A scheme to tear down a 38-storey office block on Sydney’s Hyde Park and replace it with a 50-storey tower comprising a hotel, apartments and retail has been slammed as “outrageous” by nearby residents.
The proposed $426 million development on Elizabeth Street is due to be discussed on Thursday evening by the Central Sydney Planning Committee.
“It’s an absolute shocker,” said business consultant Mark Wallace, 54, who is the chairman of the nearby Victoria Towers apartment building, which residents say will lose much of its access to light from the new building.
“The existing building should never have been allowed as it’s much bigger than planning controls permit.
“But to think that could now be replaced by something even bigger…Everyone thinks this is an extraordinary proposal. We wonder how on earth planners could get this so wrong for the first building, and it’s outrageous to see developers taking advantage of that to apply for this.”
The current building, an A-grade office tower owned by Australian real estate investment trust Dexus, which manages a $26.5 billion property portfolio, was originally put up for sale in 2014 but withdrawn after a $400 million offer didn’t go ahead. The company then announced it would retain ownership of the tower, on the corner of Elizabeth, Park and Castlereagh streets, at the main entrance to the CBD from the city’s eastern suburbs.
Dexus now plans to demolish the tower and replace it with a 14-level podium that takes up much of the site and a much taller tower, to house a 350-room luxury hotel, retail space and apartments, including four levels of basement parking. The design has been done by architects Francis-Jones Morehen Thorp.
A Dexus spokesperson said, “The project proposal has undergone a considerable consultation process and gained the support of the majority of stakeholders. This development is part of the modernisation of any major city and we’ve been mindful of achieving a high quality urban outcome that is respectful of the council’s vision for the city and the building’s neighbours.
“While any development will have a vocal minority, we have taken on board the feedback of council and neighbouring residents in our revised proposal.”
But residents close to the site say the existing tower, constructed in 1978, prior to the Environmental Planning and Assessment Act 1979, and before the recognition of the importance of Hyde Park and the introduction of policies to prevent overshadowing and the blocking of sunlight, should never have been permitted.
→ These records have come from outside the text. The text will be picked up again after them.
{"compound": "tetragonal ordered Hf0.5Zr0.5O2", "space_group": "No. 115", "method": "DFT (PBE)", "ΔEf [eV per atom]": -3.43}
{"compound": "rhombohedral YFeO3", "space_group": "No. 161", "method": "revPBE", "remark": "doubtful: it includes the strain energy of another functional's geometry", "ΔEf [eV per atom]": -2.38}
{"compound": "cubic perovskite YAlO3", "space_group": "Pm-3m", "method": "r2SCAN meta-GGA", "remark": "doubtful: it includes the strain energy of another functional's geometry", "ΔEf [eV per atom]": -3.50, "experiment": "YAlO3 (perovskite, Pnma): formation enthalpy -1813.4 kJ/mol (298 K)"}
{"compound": "HgSiN2", "space_group": "P-6m2", "method": "LAK", "remark": "doubtful: it includes the strain energy of another functional's geometry", "ΔEf [eV per atom]": 1.46}
{"compound": "ZrSnS3Se", "space_group": "P3m1", "method": "PBE+D3(BJ)", "ΔEf [eV per atom]": -0.81}
{"compound": "cubic CsLiMoS4", "space_group": "No. 216", "method": "DFT (PBEsol)", "ΔEf [eV per atom]": -0.77}
{"compound": "tetragonal ordered HgCaAs0.5Sb0.5", "space_group": "No. 99", "method": "DFT (PBE)", "ΔEf [eV per atom]": -0.55}
{"compound": "monoclinic ordered Si0.5Ge0.5", "space_group": "No. 8", "method": "r2SCAN meta-GGA", "remark": "doubtful: it includes the strain energy of another functional's geometry", "ΔEf [eV per atom]": 0.02}
{"compound": "CuPt-ordered In0.5Al0.5P", "method": "r2SCAN meta-GGA", "remark": "doubtful: it includes the strain energy of another functional's geometry", "ΔEf [eV per atom]": -0.54}
{"compound": "wurtzite BP", "method": "r2SCAN meta-GGA", "remark": "doubtful: it includes the strain energy of another functional's geometry", "ΔEf [eV per atom]": -0.47, "experiment": "BP (phase not stated): formation enthalpy -27.6 kcal/mol (298 K, crystalline, fluorine bomb calorimetry)"}
{"compound": "Rh11Co4Zn", "space_group": "P2/m", "method": "DFT (PBE)", "ΔEf [eV per atom]": 0.40}
{"compound": "HfTiSe4", "space_group": "Pc", "method": "DFT (PBEsol)", "ΔEf [eV per atom]": -1.05}
{"compound": "trigonal HfSi5C6", "space_group": "No. 156", "method": "PET-OMAD-S+D3(BJ) (machine-learned potential)", "ΔEf [eV per atom]": -0.18}
{"compound": "Cd2SSe", "space_group": "P4/mmm", "method": "DFT (PBE)", "ΔEf [eV per atom]": -0.47}
{"compound": "ZnSe", "space_group": "P63/mmc", "method": "r²SCAN+rVV10", "remark": "doubtful: it includes the strain energy of another functional's geometry", "ΔEf [eV per atom]": -0.52, "experiment": "ZnSe (F-43m): formation enthalpy -159.1 kJ/mol (298 K)"}
{"compound": "hexagonal LuPbAsI2", "space_group": "No. 187", "method": "r²SCAN+rVV10", "ΔEf [eV per atom]": -0.68}
{"compound": "Na3Mn2FeO6", "space_group": "P-1", "method": "PBE+U", "ΔEf [eV per atom]": -1.94}
{"compound": "Zr5CN4", "space_group": "R-3m", "method": "DFT (PBEsol)", "ΔEf [eV per atom]": -1.97}
{"compound": "tetragonal Hg3Se2", "space_group": "No. 113", "method": "PET-MAD-S 1.6 (machine-learned potential)", "ΔEf [eV per atom]": -0.05}
{"compound": "WReSSe3", "system": "freestanding sheet", "method": "DFT (PBEsol)", "ΔEf [eV per atom]": -0.43}
{"compound": "trigonal ordered Hf0.6Ti0.4Te2", "space_group": "No. 164", "method": "DFT (PBE)", "remark": "doubtful: it includes the strain energy of another functional's geometry", "ΔEf [eV per atom]": -0.78}
{"compound": "rhombohedral Ta2CSi", "space_group": "No. 166", "method": "r2SCAN meta-GGA", "ΔEf [eV per atom]": -0.38}
{"compound": "Ag2Pb3", "space_group": "P-3m1", "method": "PET-OMat-S (machine-learned potential)", "ΔEf [eV per atom]": 0.09}
{"compound": "tetragonal NbWCr2N2", "space_group": "No. 129", "system": "P4/nmm-ordered, unlike-pair fraction 0%", "method": "DFT (PBE)", "ΔEf [eV per atom]": -0.45}
{"compound": "trigonal RuNb4VN6", "space_group": "No. 156", "method": "DFT (PBEsol)", "ΔEf [eV per atom]": -0.90}
{"compound": "tetragonal BaNi2GeSn", "space_group": "No. 107", "method": "PET-OMat-S (machine-learned potential)", "ΔEf [eV per atom]": -0.40}
{"compound": "tetragonal KScTi2O6", "space_group": "No. 123", "method": "DFT (PBEsol)", "ΔEf [eV per atom]": -2.86}
{"compound": "hexagonal ordered AlIn0.5Ga0.5O3", "space_group": "No. 187", "method": "MACE-MPA-0 (machine-learned potential)", "ΔEf [eV per atom]": -2.15}
{"compound": "orthorhombic Ta5TiC3N3", "space_group": "No. 44", "method": "PET-OMat-S (machine-learned potential)", "ΔEf [eV per atom]": -0.76}
{"compound": "tetragonal ordered Hf0.5Zr0.5Si0.5Ge0.5O4", "space_group": "No. 119", "method": "SevenNet-0 (machine-learned potential)", "ΔEf [eV per atom]": -2.87}
{"compound": "rhombohedral Na2Nb2O3Se3", "space_group": "No. 146", "method": "DFT (PBE)", "ΔEf [eV per atom]": -1.42}
{"compound": "Pb2HfZrO6", "space_group": "I4/m", "method": "DFT (PBEsol)", "ΔEf [eV per atom]": -2.61}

Accountant Kay Redpath, who has lived in the area for 25 years, said the building the locals had nicknamed ‘Battlestar Galactica’ was “out of character with other developments and significantly overshadows the Anzac Memorial in particular and is vastly excessive and invasive to people’s enjoyment of Hyde Park.
“But the proposed tower was a terrible, terrible shock. It projects higher than the sun access plane for at least 65 or 70 per cent of its mass. It will overshadow Hyde Park almost to the boundary of Liverpool Street, affecting both the Anzac Memorial and the Aboriginal Memorial. This should definitely go back to the planning minister.”
A petition with more than 520 signatures opposing the new building and asking for Planning Minister Anthony Roberts to intervene has also been submitted to the Attorney-General’s office, as well as complaints about the public consultation process.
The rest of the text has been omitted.